Bates Block v. Compagnie Nationale Air France

JONES, Circuit Judge

(dissenting):

Federal jurisdiction is based on diversity of citizenship. 28 U.S.C.A. § 1332. The case is therefore one for the application of Erie-Tompkins principles.

As stated in the majority opinion, Air France asserts three defenses: (1) that the flight was governed by the Warsaw Convention limiting liability to $8,291.97 for each person killed, (2) that the flight charter agreement or the tickets issued to each passenger purporting to incorporate by reference to the Warsaw provision, restricted recovery to the amount limited by the Warsaw Convention, and (3) that the law of France, where the accident occurred was controlling and that by such law the Warsaw limitation was applicable.

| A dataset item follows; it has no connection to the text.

tetragonal B1 C1 La4 Ni2 Zn2 in I4/mmm, tetragonal by r2SCAN (remark: doubtful: the cell and its end members may not have kept one structure) -> energy of mixing ΔE_mix (reference states: La2NiZnC and La2NiZnB, both in space group P4/mmm) -10.53 meV atom⁻¹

It is my view that the courts of Georgia, including a Federal court in a diversity case, are free to reject a limitation of liability of the law of the place where the fatal injury occurred and apply its own more liberal rule of unrestricted liability. Pearson v. Northeast Air Lines, 2nd Cir. 1962, 309 F.2d 553. The public policy of Georgia, enforced by its courts, renders invalid any contractual provision limiting the liability of a carrier of a fare-paying passenger for personal injuries. Southern Railway Co. v. Watson, 110 Ga. 681, 36 S.E. 209; Central of Georgia Railway Co. v. Lippman, 110 Ga. 665, 36 S.E. 202, 50 L.R.A. 673. These principles would permit and probably would require a Georgia court to allow the plaintiffs in this litigation to recover such damages as they might prove, in the event liability is established, unless precluded from so doing by the Warsaw Convention.

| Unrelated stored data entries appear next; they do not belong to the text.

First-principles data

| compound | space group | system | method | remark | result | experiment |
|---|---|---|---|---|---|---|
| BiScS3(001) surface | Pnma | - | r2SCAN+rVV10 | - | surface energy per unit area 0.3 J/m² | - |
| LaPdGa(201) surface | Pnma | - | r2SCAN | perhaps lowered by a distortion | surface energy per unit area 1.1 J/m² | - |
| In2O3 (indium(III) oxide) | Pnma | - | r2SCAN | - | magnetic moment per atom 0.0 μ_B/atom | - |
| ordered Ta0.5Nb0.5O2(001) surface | C2/m | - | the study of adsorption in HSE06+D4 (starting from r2SCAN's structures) | - | HSE06-D4 adsorption energy of OH -1.08 eV | - |
| HfGe2O6 | C2/c | interstitial Ag | the study of a defect (r2SCAN, against HSE06's band edges) | - | formation energy of the defect with the Fermi level at mid-gap, under growth conditions that favour it 0.30 eV; interstitial formation energy at mid-gap (elemental reference) 0.30 eV | - |
| CsAgTeS3(111) surface | P2_13 | - | r2SCAN+rVV10 | from the mean of two faces 1.2 eV apart; about 0.7 eV more on a face of like energy | electron affinity (semilocal DFT) 2.85 eV; semilocal IP 5.37 eV | - |
| CuNiPdO4 | P4_122 | - | r2SCAN | 59% if the elements aren't told apart | area fraction of the dominant facet family in the Wulff shape 40 % | - |
| Mn3WS6 | R3 | - | r2SCAN | - | formation enthalpy -0.8 eV per atom | - |
| Ti7WN8 | Fm-3m | - | r2SCAN+rVV10 | - | rigidity modulus 196 GPa; E 487 GPa | - |
| Co2N (dicobalt nitride) | Pnnm | - | r2SCAN | - | calculated energy band gap 0.0 eV | - |
| Hf2Rh | I4/mmm | - | r2SCAN | - | volume per atom 18 Å^3/atom | - |
| Co2Pt3 | R-3m | - | r2SCAN | - | formation enthalpy -0.1 eV per atom | - |
| TlDy6S4 | Cmcm | - | r2SCAN | - | rigidity modulus 44 GPa; E 112 GPa | - |
| BaAu2O4(211) surface | I4_1/a | - | r2SCAN | - | surface energy per unit area 1.2 J/m² | - |
| In4Se3 (tetraindium triselenide) | Pnnm | - | evGW0 | - | calculated energy band gap 0.8 eV | band gap = 0.65 eV (approximate) |
| RhSnS(010) surface | P2_1/c | - | r2SCAN+rVV10 | - | surface energy per unit area 1.4 J/m² | - |
| huntite (CaMg3(CO3)4) | - | (31-42) surface plane | r2SCAN | - | surface energy per unit area 0.9 J/m² | - |
| PrPd2Al | Pnma | - | r2SCAN | - | B_0 101 GPa | - |
| ordered ScSe0.2S0.8 | R-3m | - | PBEsol | - | B_0 106 GPa | - |
| Hf2Zr2O(100) surface | P4/mmm | - | r2SCAN | on the HfZr side of (100), next to Hf and Zr | r²SCAN barrier height ΔE‡ for dissociating adsorbed N2 0.63 eV; adsorption energy ΔE_ads of N2 dissociated into neighboring fragments, calculated with r2SCAN -8.17 eV | - |
| Ba2ZnV2O8(101) surface | P2_1/c | - | r2SCAN+U | - | adsorption energy for NH3 bound to a cationic metal or metalloid centre -1.24 eV | - |
| Cu8Hg3WSi4Te8Se8 | C2 | - | HSE06 | - | calculated energy band gap 0.0 eV | - |
| Sr7Cu8MnO16 | I-4m2 | - | r2SCAN+U | - | volume per atom 13 Å^3/atom | - |
| Ag2HgSiTe4 | I-42m | interstitial Cu | the study of a defect (r2SCAN, against HSE06's band edges) | - | formation energy of the defect with the Fermi level at mid-gap, under growth conditions that favour it 0.75 eV; interstitial formation energy at mid-gap (elemental reference) 0.49 eV | - |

*354Near the beginning of the majority opinion it is declared thal “The Warsaw Convention applies to the international transportation of passengers under a contract of carriage on a ‘voyage’ charter flight.” If I thought this was a correct statement of principles, I would agree that the judgment of the district court should be affirmed. Holding the view that the statement is not a correct statement of the controlling rule of law, I dissent.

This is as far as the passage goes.